**Task prompt:** Return the data below in full. Keep each character unchanged.
◆ ◆ ◆
[r²SCANh] Rb3FeO4 in Fmm2: r2SCANh band gap = 2.00 eV, minimum direct gap minus fundamental gap from r2SCANh = 0.00 eV
[r²SCANh] Rb2NiP2 in Cmcm: r2SCANh band gap = 1.51 eV
[r²SCANh] bismuth chromite (BiCrO3) in R3c: r2SCANh band gap = 3.31 eV [lab value: BiCrO3 (monoclinic distorted perovskite, C2/c): band gap 1.4 eV (powder, soft X-ray emission and absorption)]
[r²SCANh] Cs5Lu3Cr2S10 in R-3m: r2SCANh band gap = 2.36 eV, minimum direct gap minus fundamental gap from r2SCANh = 0.04 eV
[r²SCANh] CsRb2Rh in Fm-3m: r2SCANh band gap = 0.77 eV
[r²SCANh] Na4Fe3SbO8 in P4_32_12: r2SCANh band gap = 1.11 eV
[r²SCANh] vanadium trichloride (VCl3) in P-1: r2SCANh band gap = 2.22 eV, minimum direct gap minus fundamental gap from r2SCANh = 0.00 eV [lab value: VCl3 (R-3): band gap 2.08 eV (film, 1 layer, 4.3 K, scanning tunnelling spectroscopy)]
[r²SCANh] CuFe3O6 in Pc: r2SCANh band gap = 1.55 eV, minimum direct gap minus fundamental gap from r2SCANh = 0.03 eV
[r²SCANh] briartite (Cu2FeGeS4): r2SCANh band gap = 1.65 eV, minimum direct gap minus fundamental gap from r2SCANh = 0.33 eV
[r²SCANh] NiFe5O8 in C2/m: r2SCANh band gap = 0.26 eV, minimum direct gap minus fundamental gap from r2SCANh = 0.10 eV
[r²SCANh] AgMn2FeSe4 in I-42m: r2SCANh band gap = 1.64 eV, minimum direct gap minus fundamental gap from r2SCANh = 0.27 eV
[r²SCANh] K2CrS2 in Ibam: r2SCANh band gap = 1.91 eV, minimum direct gap minus fundamental gap from r2SCANh = 0.00 eV
[r²SCANh] TlCuMnS2 in Cc: r2SCANh band gap = 2.01 eV
[r²SCANh] BaFeO3 in P-3m1: r2SCANh band gap = 1.88 eV, minimum direct gap minus fundamental gap from r2SCANh = 0.06 eV
[r²SCANh] tolbachite (CuCl2) in C2/m: r2SCANh band gap = 2.34 eV, minimum direct gap minus fundamental gap from r2SCANh = 0.04 eV
[r²SCANh] layered Li2MnO3 in C2/m: r2SCANh band gap = 3.86 eV, minimum direct gap minus fundamental gap from r2SCANh = 0.06 eV [lab value: band gap 2.17 eV (powder, diffuse reflectance)]
[r²SCANh] inverse spinel cupric ferrite in Imma: r2SCANh band gap = 1.89 eV, minimum direct gap minus fundamental gap from r2SCANh = 0.01 eV
[r²SCANh] Cs2KMnCl6 in I4/mmm: r2SCANh band gap = 1.31 eV, minimum direct gap minus fundamental gap from r2SCANh = 0.03 eV
[r²SCANh] SrCaFe2O4 in I-42m: r2SCANh band gap = 1.99 eV, minimum direct gap minus fundamental gap from r2SCANh = 0.10 eV
[r²SCANh] Mn2FeTaO6 in P1: r2SCANh band gap = 1.49 eV, minimum direct gap minus fundamental gap from r2SCANh = 0.02 eV
[r²SCANh] CaMn(CO3)2 in R-3: r2SCANh band gap = 5.05 eV, minimum direct gap minus fundamental gap from r2SCANh = 0.02 eV
[r²SCANh] K2Mn2OS2 in I4/mmm: r2SCANh band gap = 2.57 eV, minimum direct gap minus fundamental gap from r2SCANh = 0.76 eV
[r²SCANh] Rb2MnCl5 in P4/mmm: r2SCANh band gap = 1.92 eV, minimum direct gap minus fundamental gap from r2SCANh = 0.03 eV
[r²SCANh] La2NiMnO6 in P21/c: r2SCANh band gap = 2.47 eV, minimum direct gap minus fundamental gap from r2SCANh = 0.59 eV [lab value: band gap 1.4 eV]
[r²SCANh] FeNbCl6 in C2: r2SCANh band gap = 1.36 eV, minimum direct gap minus fundamental gap from r2SCANh = 0.06 eV
[r²SCANh] FePO4 in C2221: r2SCANh band gap = 3.80 eV, minimum direct gap minus fundamental gap from r2SCANh = 0.01 eV
[r²SCANh] CoMnCrO4 in C2/c: r2SCANh band gap = 1.16 eV
[r²SCANh] cubic thallium manganese trichloride: r2SCANh band gap = 4.71 eV, minimum direct gap minus fundamental gap from r2SCANh = 0.16 eV
[r²SCANh] ABW-type CsFeSiO4: r2SCANh band gap = 4.10 eV, minimum direct gap minus fundamental gap from r2SCANh = 0.02 eV
[r²SCANh] MnTiI5 in C2/m: r2SCANh band gap = 1.85 eV, minimum direct gap minus fundamental gap from r2SCANh = 0.00 eV
[r²SCANh] MgCr2O4 in Fd-3m: r2SCANh band gap = 4.18 eV, minimum direct gap minus fundamental gap from r2SCANh = 0.00 eV [lab value: MgCr2O4 (Fd-3m): band gap 2.98 eV (nanostructure)]
[r²SCANh] Li4TiS4 in I-42m: r2SCANh band gap = 3.38 eV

* Ca2PH [P3m1, #156]: PET-OMat-S (machine-learned potential) bulk modulus B 27 GPa
* NiPb2 [Pnnm, #58]: PET-OMat-S (machine-learned potential) bulk modulus B 49 GPa
* CuZr [Pm-3m]: GGA-PBEsol bulk modulus B 135 GPa [experiment: CuZr (amorphous): bulk modulus = 101.2 GPa (metallic glass)]
* Mg2SnGeO6 [R3, #146]: SevenNet-l3i5 (machine-learned potential) bulk modulus B 150 GPa
* TaTe4 [P4/mcc, #124]: MACE-MPA-0 (machine-learned potential) bulk modulus B 39 GPa
* PbGeTi2O6 [P4/mmm, #123]: GGA-PBEsol bulk modulus B 193 GPa
* GeSi11 [Cm, #8]: MACE-MPA-0 (machine-learned potential) bulk modulus B 85 GPa
* Re2FeB2 [P4/mbm, #127]: SevenNet-0 (machine-learned potential) (remark: doubtful: it relaxed to a cell whose proportions differ from the given one's by over 8%) bulk modulus B 546 GPa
◆ ◆ ◆
**Output:**
[r²SCANh] Rb3FeO4 in Fmm2: r2SCANh band gap = 2.00 eV, minimum direct gap minus fundamental gap from r2SCANh = 0.00 eV
[r²SCANh] Rb2NiP2 in Cmcm: r2SCANh band gap = 1.51 eV
[r²SCANh] bismuth chromite (BiCrO3) in R3c: r2SCANh band gap = 3.31 eV [lab value: BiCrO3 (monoclinic distorted perovskite, C2/c): band gap 1.4 eV (powder, soft X-ray emission and absorption)]
[r²SCANh] Cs5Lu3Cr2S10 in R-3m: r2SCANh band gap = 2.36 eV, minimum direct gap minus fundamental gap from r2SCANh = 0.04 eV
[r²SCANh] CsRb2Rh in Fm-3m: r2SCANh band gap = 0.77 eV
[r²SCANh] Na4Fe3SbO8 in P4_32_12: r2SCANh band gap = 1.11 eV
[r²SCANh] vanadium trichloride (VCl3) in P-1: r2SCANh band gap = 2.22 eV, minimum direct gap minus fundamental gap from r2SCANh = 0.00 eV [lab value: VCl3 (R-3): band gap 2.08 eV (film, 1 layer, 4.3 K, scanning tunnelling spectroscopy)]
[r²SCANh] CuFe3O6 in Pc: r2SCANh band gap = 1.55 eV, minimum direct gap minus fundamental gap from r2SCANh = 0.03 eV
[r²SCANh] briartite (Cu2FeGeS4): r2SCANh band gap = 1.65 eV, minimum direct gap minus fundamental gap from r2SCANh = 0.33 eV
[r²SCANh] NiFe5O8 in C2/m: r2SCANh band gap = 0.26 eV, minimum direct gap minus fundamental gap from r2SCANh = 0.10 eV
[r²SCANh] AgMn2FeSe4 in I-42m: r2SCANh band gap = 1.64 eV, minimum direct gap minus fundamental gap from r2SCANh = 0.27 eV
[r²SCANh] K2CrS2 in Ibam: r2SCANh band gap = 1.91 eV, minimum direct gap minus fundamental gap from r2SCANh = 0.00 eV
[r²SCANh] TlCuMnS2 in Cc: r2SCANh band gap = 2.01 eV
[r²SCANh] BaFeO3 in P-3m1: r2SCANh band gap = 1.88 eV, minimum direct gap minus fundamental gap from r2SCANh = 0.06 eV
[r²SCANh] tolbachite (CuCl2) in C2/m: r2SCANh band gap = 2.34 eV, minimum direct gap minus fundamental gap from r2SCANh = 0.04 eV
[r²SCANh] layered Li2MnO3 in C2/m: r2SCANh band gap = 3.86 eV, minimum direct gap minus fundamental gap from r2SCANh = 0.06 eV [lab value: band gap 2.17 eV (powder, diffuse reflectance)]
[r²SCANh] inverse spinel cupric ferrite in Imma: r2SCANh band gap = 1.89 eV, minimum direct gap minus fundamental gap from r2SCANh = 0.01 eV
[r²SCANh] Cs2KMnCl6 in I4/mmm: r2SCANh band gap = 1.31 eV, minimum direct gap minus fundamental gap from r2SCANh = 0.03 eV
[r²SCANh] SrCaFe2O4 in I-42m: r2SCANh band gap = 1.99 eV, minimum direct gap minus fundamental gap from r2SCANh = 0.10 eV
[r²SCANh] Mn2FeTaO6 in P1: r2SCANh band gap = 1.49 eV, minimum direct gap minus fundamental gap from r2SCANh = 0.02 eV
[r²SCANh] CaMn(CO3)2 in R-3: r2SCANh band gap = 5.05 eV, minimum direct gap minus fundamental gap from r2SCANh = 0.02 eV
[r²SCANh] K2Mn2OS2 in I4/mmm: r2SCANh band gap = 2.57 eV, minimum direct gap minus fundamental gap from r2SCANh = 0.76 eV
[r²SCANh] Rb2MnCl5 in P4/mmm: r2SCANh band gap = 1.92 eV, minimum direct gap minus fundamental gap from r2SCANh = 0.03 eV
[r²SCANh] La2NiMnO6 in P21/c: r2SCANh band gap = 2.47 eV, minimum direct gap minus fundamental gap from r2SCANh = 0.59 eV [lab value: band gap 1.4 eV]
[r²SCANh] FeNbCl6 in C2: r2SCANh band gap = 1.36 eV, minimum direct gap minus fundamental gap from r2SCANh = 0.06 eV
[r²SCANh] FePO4 in C2221: r2SCANh band gap = 3.80 eV, minimum direct gap minus fundamental gap from r2SCANh = 0.01 eV
[r²SCANh] CoMnCrO4 in C2/c: r2SCANh band gap = 1.16 eV
[r²SCANh] cubic thallium manganese trichloride: r2SCANh band gap = 4.71 eV, minimum direct gap minus fundamental gap from r2SCANh = 0.16 eV
[r²SCANh] ABW-type CsFeSiO4: r2SCANh band gap = 4.10 eV, minimum direct gap minus fundamental gap from r2SCANh = 0.02 eV
[r²SCANh] MnTiI5 in C2/m: r2SCANh band gap = 1.85 eV, minimum direct gap minus fundamental gap from r2SCANh = 0.00 eV
[r²SCANh] MgCr2O4 in Fd-3m: r2SCANh band gap = 4.18 eV, minimum direct gap minus fundamental gap from r2SCANh = 0.00 eV [lab value: MgCr2O4 (Fd-3m): band gap 2.98 eV (nanostructure)]
[r²SCANh] Li4TiS4 in I-42m: r2SCANh band gap = 3.38 eV

* Ca2PH [P3m1, #156]: PET-OMat-S (machine-learned potential) bulk modulus B 27 GPa
* NiPb2 [Pnnm, #58]: PET-OMat-S (machine-learned potential) bulk modulus B 49 GPa
* CuZr [Pm-3m]: GGA-PBEsol bulk modulus B 135 GPa [experiment: CuZr (amorphous): bulk modulus = 101.2 GPa (metallic glass)]
* Mg2SnGeO6 [R3, #146]: SevenNet-l3i5 (machine-learned potential) bulk modulus B 150 GPa
* TaTe4 [P4/mcc, #124]: MACE-MPA-0 (machine-learned potential) bulk modulus B 39 GPa
* PbGeTi2O6 [P4/mmm, #123]: GGA-PBEsol bulk modulus B 193 GPa
* GeSi11 [Cm, #8]: MACE-MPA-0 (machine-learned potential) bulk modulus B 85 GPa
* Re2FeB2 [P4/mbm, #127]: SevenNet-0 (machine-learned potential) (remark: doubtful: it relaxed to a cell whose proportions differ from the given one's by over 8%) bulk modulus B 546 GPa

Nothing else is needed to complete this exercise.